Apple on Monday afternoon released the 4th beta of iOS 6 to developers and in the process appears to have nixed the inclusion of the once-standard YouTube app in what appears to be an escalation of tensions between the company and rival Google.

Per AppleInsider, upon installing the release, sources familiar with the software confirm that the Apple-developed YouTube app is no longer part of the distribution — potentially a sign of increased tensions between the two companies which are facing off against each other in both the mobile and connected television segments.

Google owns YouTube.

Update: in a statement issued yesterday, Apple offered the following:

“Our license to include the YouTube app in iOS has ended, customers can use YouTube in the Safari browser and Google is working on a new YouTube app to be on the App Store.”

At the release of the original iPhone in 2007, Apple partnered with Google to develop a native, bundled YouTube app for the iPhone that would allow users to access Google’s vast library of user-created videos.

Without work on Google’s side to make those videos available using the open H.264 codec, its YouTube videos would not have worked with the iPhone because Google’s player and distribution formats were tied to Adobe Flash, a software platform that wasn’t functional on smartphones and wouldn’t be made available by Adobe in a partially-usable form until 2010, and then only on brand new hardware powerful enough to run it.

Because of the proprietary nature of Flash, Apple would have been severely constrained in any of its efforts to create an in-house compatibility layer to support it.

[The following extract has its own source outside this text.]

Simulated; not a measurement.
{"formula": "LaMgZnAl", "space_group": "F-43m", "property": "orbital make-up of the electronic states", "method": {"name": "r²SCAN, with Löwdin's projections of the states", "program": "our DFT code", "known_error": "In our tests on 61 crystals, our DFT code and VASP agreed within 0.05 eV on a centre and 1 point on a share nine times in ten, but another choice of orbitals often changes a share by 10 to 60% of itself, and typically moves a centre by 0.1 eV, or by 0.3 for an early metal's d and 0.7 for a metal's p."}, "notes": ["Our DFT code projects the states on free atoms' orbitals, made orthogonal by Löwdin's method, and our own script averages over energy, so counts and shares are approximate.", "A shell's centre is the mean energy of the middle 80% of its filled states, over all its element's atoms, and its marks are the means around their 10% and 90% points. Its count includes its share of the bonds, so a formally empty shell has one too.", "In our tests against measurement (in arXiv:1505.05245 and arXiv:2007.11150), r²SCAN put the d states of Zn and Cd 1.6 to 3.2 eV too high.", "Energies are from the Fermi level, and states are counted down to −12 eV, or −17 for La 5d, Zn 3d and Al 3p. A shell may have gaps between its marks, so its centre is a mean and needn't be a level. Weight in a distant band can pull a mark far out, and the centre too.", "Densities of states are of both spins, and are converged to about 5%, except beside narrow peaks and in dips. Those at the Fermi level are averaged over about 0.1 eV, so beside a steep edge they take in its tail.", "The rest of the states lies in shells that aren't named, such as most elements' outer s, or in no orbital, as between the atoms. Most metals' empty p shells aren't projected on, so their neighbours' counts and shares take in part of that weight.", "The d shell of La is wide enough to take in part of the neighbours' states, so its weight in the filled states and at the Fermi level can be too high.", "The f shell of La is empty in the free atom, so its count is mixed in from other states, and its weight in the filled states and at the Fermi level depends much on the projection."], "values": {"filled_shells": {"La 5d": {"electrons_per_atom": 3.1, "centre_eV": -2.41, "lower_mark_eV": -4.9, "upper_mark_eV": -0.6}, "La 4f": {"electrons_per_atom": 0.2, "centre_eV": -1.08, "lower_mark_eV": -3.4, "upper_mark_eV": -0.2}, "Zn 3d": {"electrons_per_atom": 9.9, "centre_eV": -7.55, "lower_mark_eV": -7.6, "upper_mark_eV": -7.5}, "Al 3p": {"electrons_per_atom": 2.5, "centre_eV": -2.01, "lower_mark_eV": -4.6, "upper_mark_eV": -0.6}}, "states_at_the_fermi_level_per_eV_per_atom": 0.3, "mean_states_per_eV_per_atom_in_ranges_from_the_fermi_level": {"−1.5 to 0 eV": 0.4, "−0.3 to 0 eV": 0.25, "0 to 0.3 eV": 0.33, "0 to 1.5 eV": 0.53}, "shares_at_the_fermi_level_percent": {"La 5d": 29, "Al 3p": 21, "La 4f": 12, "the rest": 37}, "states_at_the_fermi_level_per_eV_per_atom_of_its_element": {"La 5d": 0.35, "La 4f": 0.15, "Zn 3d": 0.005, "Al 3p": 0.25}}, "structure": {"cell": {"a": 7.131}, "sites": [["La", "4a", 0, 0, 0], ["Mg", "4b", 0.5, 0.5, 0.5], ["Zn", "4c", 0.25, 0.25, 0.25], ["Al", "4d", 0.75, 0.75, 0.75]], "relaxed_in": "r²SCAN", "starting_structure": "a calculated one from the Alexandria database"}, "ground_state": {"method": "r²SCAN", "program": "our DFT code", "energy_above_hull_meV_per_atom": 97, "magnetic_order": "none"}, "notes_on_the_results": {"notes": ["Within 1.5 eV of the Fermi level the density of states, per eV and atom and averaged over about 0.1 eV, is highest (0.92) at the upper end of that range. Within 1.5 eV of the Fermi level it is lowest (0.24) at −0.10 eV."]}, "run_times": {"this_property": ["Our DFT code, r²SCAN single point with density of states (4 atoms, 9×9×9 k-mesh, 16×16×16 k-mesh for the density of states): 23 s on 4 vCPUs (Intel Xeon)."]}}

It would also have required significant resources and introduced new limitations on Apple’s iOS.

Rather than taking on the nearly impossible task of supporting Flash on 2007-era mobile devices, Apple decided to instead provide alternative workarounds that minimized the feature loss of not having Flash available.

Because the primary valuable uses of Flash revolved around simple web site animations and video playback, Apple focused on providing rich support for advanced HTML techniques and began promoting Flash-free, direct H.264 video playback, two features that became prominent capabilities of HTML 5.

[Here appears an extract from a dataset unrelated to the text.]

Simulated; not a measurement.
{"formula": "NiPdSb6", "space_group": "C2/m", "property": "plasma frequency and Fermi velocity", "method": {"name": "r²SCAN+rVV10", "program": "The DFT code and BoltzTraP2 26.3.1", "known_error": "In our tests on 28 metals, its plasma frequencies missed the measured ones by 13% in the median and were mostly too high, most of all in the magnets Fe and FeSn, at 1.7 and 2.6 times the measured."}, "notes": ["BoltzTraP2 interpolated the bands from 1062 irreducible k-points. The sums over the Fermi surface are at 300 K, without spin–orbit coupling. The plasma frequency is Drude's, unscreened. All electrons are taken to have one mean free path λ, which isn't calculated. Correlations that make electrons heavier are left out."], "structure": {"cell": {"a": 13.135, "b": 9.296, "c": 9.305, "beta": 134.85}, "sites": [["Ni", "4e", 0.25, 0.25, 0], ["Pd", "4f", 0.25, 0.25, 0.5], ["Sb", "4i", 0.1518, 0, 0.3044], ["Sb", "4i", 0.1601, 0, 0.9954], ["Sb", "8j", 0.0079, 0.3411, 0.6643], ["Sb", "8j", 0.1586, 0.3437, 0.1513]], "relaxed_in": "r²SCAN+rVV10", "starting_structure": "a calculated one from the Alexandria database"}, "values": {"plasma_frequency_eV": 3.66, "rms_fermi_velocity_1e5_m_per_s": 4.74, "resistivity_times_mean_free_path_1e-16_ohm_m2": 18.6, "lowest_plasma_frequency_eV": 3.57, "highest_plasma_frequency_eV": 3.78, "resistivity_times_mean_free_path_along_best_axis_1e-16_ohm_m2": 17.7, "resistivity_times_mean_free_path_along_worst_axis_1e-16_ohm_m2": 19.2}, "ground_state": {"method": "r²SCAN+rVV10", "program": "dft", "energy_above_hull_meV_per_atom": 30, "magnetic_order": "none"}, "notes_on_the_results": {"notes": ["The plasma frequency is 3.78 eV at 5° from a, 3.62 at 5° from the normal to the ab plane and 3.57 along b, with a root mean square of 3.66. On their own k-mesh, these sums have 0.57 states per eV and atom at the Fermi level.", "The resistivity times λ is 17.7 × 10⁻¹⁶ Ω m² at 7° from a, 19.1 at 7° from the normal to the ab plane and 19.2 along b, with a harmonic mean of 18.6."]}, "run_times": {"this_property": ["r²SCAN+rVV10 single point with band energies, 7 runs (16 atoms, 105 k-points): from 11 s (bands at 57 k-points) to 2.6 min (bands at 1,062 k-points) on 16 vCPUs, summing to 8.6 min.", "BoltzTraP2, band interpolation and Boltzmann transport, 4 runs (16 atoms, 6 bands): from 3 s (57 irreducible k-points) to 6 s (1,062 irreducible k-points) on 4 vCPUs (Intel Xeon), summing to 17 s.", "Together these used 2.3 vCPU-hours."]}}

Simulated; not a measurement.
{"formula": "LaSc2Mg3", "space_group": "P4/mmm", "property": "a calculation that gave no result", "of": {"calculation": "magnetocrystalline anisotropy", "settings": {"functional": "r2SCAN", "self-consistent": false}}, "method": {"name": "magnetocrystalline anisotropy, for the crystal as relaxed in r²SCAN", "program": "dft"}, "caution": "The crystal's structure or ground state is in some doubt; see the notes after the results.", "structure": {"cell": {"a": 3.556, "c": 12.256}, "sites": [["La", "1a", 0, 0, 0], ["Sc", "2g", 0, 0, 0.3532], ["Mg", "1d", 0.5, 0.5, 0.5], ["Mg", "2h", 0.5, 0.5, 0.198]], "relaxed_in": "r²SCAN", "starting_structure": "a calculated one from the Alexandria database"}, "ground_state": {"method": "r²SCAN", "program": "dft", "energy_above_hull_meV_per_atom": 49, "magnetic_order": "antiferromagnetic"}, "notes_on_the_results": {"notes": ["The anisotropy is not settled, since the spins' response to spin–orbit coupling could not be solved.", "The remaining notes are on the crystal's structure and ground state.", "DFT often gives a metal weak moments that the real one lacks, so this one's may not be real."]}, "run_times": {"this_calculation": ["r²SCAN single point with force-theorem magnetic anisotropy, stopped by an error (12 atoms, 162 k-points, spin-polarised): 2.6 min on 16 vCPUs (AMD EPYC)."]}}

After initially supporting YouTube playback on the iPhone, Apple TV and later the iPad by converting its huge library to enable raw H.264 video downloads, Google began an attack on the H.264 standard because it incorporated licensed technologies that put it at odds with free software advocates in the open source community, particularly Mozilla.

Google acquired its own proprietary codec (renaming it WebM) and made the specification “open” in the sense of requiring no licensing fees to use it. However, the MPEG Licensing Authority, the standards body behind H.264, insisted that Google’s new specification infringed upon the technical patent portfolio already developed by the global community for H.264.

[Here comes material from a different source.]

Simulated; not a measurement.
{"formula": "LaZnInTe3", "space_group": "Cmcm", "property": "band gap", "method": {"name": "HSE06, without phonons or spin–orbit coupling, but for the values that name the coupling", "program": "dft", "known_error": "In our tests on 150 semiconductors to which it gave 1 to 4 eV, HSE06 missed the measured gap by 0.3 eV on average, and was up to about 1 eV too narrow in ionic ones."}, "notes": ["HSE06's band edges were sought on its k-mesh, at points where the ground state's bands lie at or near their edges, and where its own levels pointed to a narrower gap. So a place that symmetry doesn't fix is usually taken from those bands, and is only rough.", "The change that spin–orbit coupling makes to the gap is from HSE06 made self-consistent with it.", "In our tests on 16 gaps under 4 eV, HSE06 with the coupling was 0.2 eV narrower than measured on average, and it can be 1 eV narrower in an ionic crystal.", "Coordinates of k are in the reciprocal axes of the conventional cell."], "values": {"band_gap_eV": 1.45, "gap_type": "indirect", "valence_top_at": "near k = (0, 0.57, 0)", "conduction_bottom_at": "zone-boundary point k = (0, 1, 0)", "least_direct_gap_eV": 1.53, "least_direct_gap_at": "near k = (0, 0.62, 0)", "band_gap_with_spin_orbit_eV": 1.37, "least_direct_gap_with_spin_orbit_eV": 1.46}, "structure": {"cell": {"a": 4.44, "b": 14.954, "c": 11.985}, "sites": [["La", "4a", 0, 0, 0], ["Zn", "4c", 0, 0.4656, 0.25], ["In", "4c", 0, 0.7557, 0.25], ["Te", "4c", 0, 0.0757, 0.25], ["Te", "8f", 0, 0.3575, 0.0742]], "relaxed_in": "r²SCAN+rVV10", "starting_structure": "a calculated one from the Open Quantum Materials Database"}, "ground_state": {"method": "r²SCAN+rVV10", "program": "dft", "energy_above_hull_meV_per_atom": 107, "band_gap_eV": 1.25, "band_gap_with_spin_orbit_eV": 1.19, "magnetic_order": "none"}, "notes_on_the_results": {"notes": ["At their nearest, the two edges' k-points lie 0.18 Å⁻¹ apart."]}, "run_times": {"this_property": ["HSE06 single point with band energies (12 atoms, 48 k-points, bands at 2 k-points): 22 s on 32 vCPUs (AMD EPYC).", "HSE06 single point with band energies (12 atoms, 12 k-points, bands at 2 k-points): 15 s on 16 vCPUs (AMD EPYC).", "HSE06+SOC single point with band energies (12 atoms, 12 k-points, bands at 2 k-points): 68 s on 32 vCPUs (AMD EPYC).", "Together these used 52 vCPU-minutes."]}}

Concerns around the legal legitimacy and infringement risks of Google’s own WebM codec, as well as the codec’s serious technical shortcomings (including a lack of mobile hardware acceleration support) has caused it to fail to gain any serious traction in the market since, even despite Google’s removal of H.264 playback support from its Chrome web browser.

Over the last five years, Apple’s support for HTML 5 and H.264 video has made both open standards (one freely licensed, the other requiring licensing from the MPEG LA) the new foundations of web development. This is particularly the case in the global market for mobile devices, about half of which are now produced by Apple.

Adobe has canceled Flash development on mobile devices, and its middleware platform is now becoming increasingly irrelevant on the web as HTML 5 takes over more and more features formerly served by Flash. After YouTube’s switch to serving H.264, other prominent video distributors followed suit, to the point where most of the world’s web videos do not require Flash to work, an unbelievable scenario back in 2007.

At this point, iOS doesn’t need a special app to access YouTube videos, and as Apple indicated in its comment to the media, Google has terminated its license to access YouTube videos natively, rather than via Google’s website.

While Apple no longer needs to direct attention to YouTube videos in a special iOS app, the removal of its YouTube app sends a strong message when combined with other, related efforts Apple has made to exclude Google from its once intimate position on Apple’s iOS platform.

New “Share Sheets” Apple introduced for iOS 6 and this summer’s OS X Mountain Lion specifically support Google’s YouTube competitor site Vimeo, but not YouTube.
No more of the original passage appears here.